Code Club co-founder Michael Trengrove says the Mashup teaches children how to use clever thinking, coding, data, technology and their imaginations to solve real world problems.
“The children do not need to be tech savvy as the day is designed to inspire different interests and personalities. We tell the children that it’s not just about being a coder; they could be a thinker, a doer, a builder or a problem solver.
“Mashup is ultimately about having fun and the most exciting part of the day is when the student groups pitch their big ideas and innovative solutions to a panel of judges to win prizes for their schools.
“Code Club Mashup has a reputation for inspiring some incredibly clever and yet simple solutions to global issues and I can’t wait to see what the young people from Wellington have to offer.”
The serious need to teach computational thinking to young New Zealanders has been recognised by the Government with the announcement that digital technology is to be included as a strand of the technology learning area in the NZ curriculum.
Education Minister Hekia Parata recently announced funding of $1 million available for education and digital technologies providers to bid for if they have ideas for engaging projects.
Minister Parata says digital fluency is the universal language of the 21st century. To be successful and get the jobs they want, ¬Kiwi kids will need to be confident using a broad range of digital technologies in a variety of settings.

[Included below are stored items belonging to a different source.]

First-principles data

As measured, K2CO3 (P21/c) has a density of 2.43 g/cm³ (298 K). We ran r2SCAN meta-GGA on potassium carbonate [Fmm2, orthorhombic] and found that its density is 2.04 g/cc, its E_compound − E_competing phases is 49 meV per atom and its atomisation energy per atom is 4.84 eV atom⁻¹.

We ran DFT (PBE) on BeB₂O₄ [Pc, monoclinic] and found that its density is 3.11 g/cc and its atomisation energy per atom is 6.56 eV atom⁻¹.

We ran r2SCAN+D4 on C2H2N2Se [Cmcm] and found that its density is 2.38 g/cc and its E_compound − E_competing phases is 368 meV per atom.

When Cs3Fe2W9O30 [P1] is calculated with r2SCAN+U, the density is 6.70 g/cc and the E_compound − E_competing phases is 43 meV per atom.

We ran r2SCAN meta-GGA on UFeSi₂ [Cmcm, orthorhombic] and found that its density is 8.95 g/cc, its E_compound − E_competing phases is 62 meV per atom, its atomisation energy per atom is 5.24 eV atom⁻¹ and its D(EF) is 0.79 per eV per atom.

We ran r2SCAN+rVV10 on LaAcCl₆ [P2₁/m, monoclinic] and found that its density is 4.37 g/cc, its E_compound − E_competing phases is 4 meV per atom and its atomisation energy per atom is 4.90 eV atom⁻¹.

We ran DFT (PBE) on Li5Ga [P-3m1] and found that its density is 1.71 g/cc, its atomisation energy per atom is 1.93 eV atom⁻¹ and its D(EF) is 0.43 per eV per atom.

When U₃PN₄ [R3̄m, rhombohedral] is calculated with r2SCAN meta-GGA, the density is 11.09 g/cc, the atomisation energy per atom is 6.47 eV atom⁻¹ and the D(EF) is 0.50 per eV per atom.

When ZrSnS₄ [P3̄m1, trigonal] is calculated with r2SCAN+rVV10, the density is 4.09 g/cc and the atomisation energy per atom is 4.78 eV atom⁻¹.

We ran r2SCAN meta-GGA on LiNdPb₆ [P4/mmm, tetragonal] and found that its density is 10.08 g/cc, its E_compound − E_competing phases is 1 meV per atom and its D(EF) is 0.24 per eV per atom.

When ordered WTe₀.₅Se₀.₅S [Pmn2₁, orthorhombic] is calculated with vdW-DF3-opt2, the density is 8.75 g/cc.

We ran r2SCAN meta-GGA on LuCuS₂ [P2₁/c, monoclinic] and found that its density is 7.06 g/cc and its atomisation energy per atom is 5.05 eV atom⁻¹.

Trengrove says computational thinking helps shape students understanding of the world around them. By learning the basics of how to code, students learn how to solve problems, communicate effectively, work in a team and persevere when faced with difficulties.
“Parents and teachers are taking part in the Mashup because it helps them grasp the different learning needs of young people, especially in regards to preparing children for the future of work. We are holding follow-up workshops for teachers in Wellington after the Mashup,” Trengrove says.
The 50 mentors taking part come from many different sectors and business of all sizes. Those providing mentorship on the day include Assurity, Google, TradeMe, Xero, OMG Tech, FabLab ChCh, Hive Dunedin and Te Papa’s innovation incubator Mahuki.
Code Club Aotearoa is a charity that partners with primary schools and industry and uses the knowledge of a nationwide volunteer network to help children learn to code. A total of 225 clubs are operating nationwide from Whangarei to Bluff teaching more than 5000 New Zealand children to code.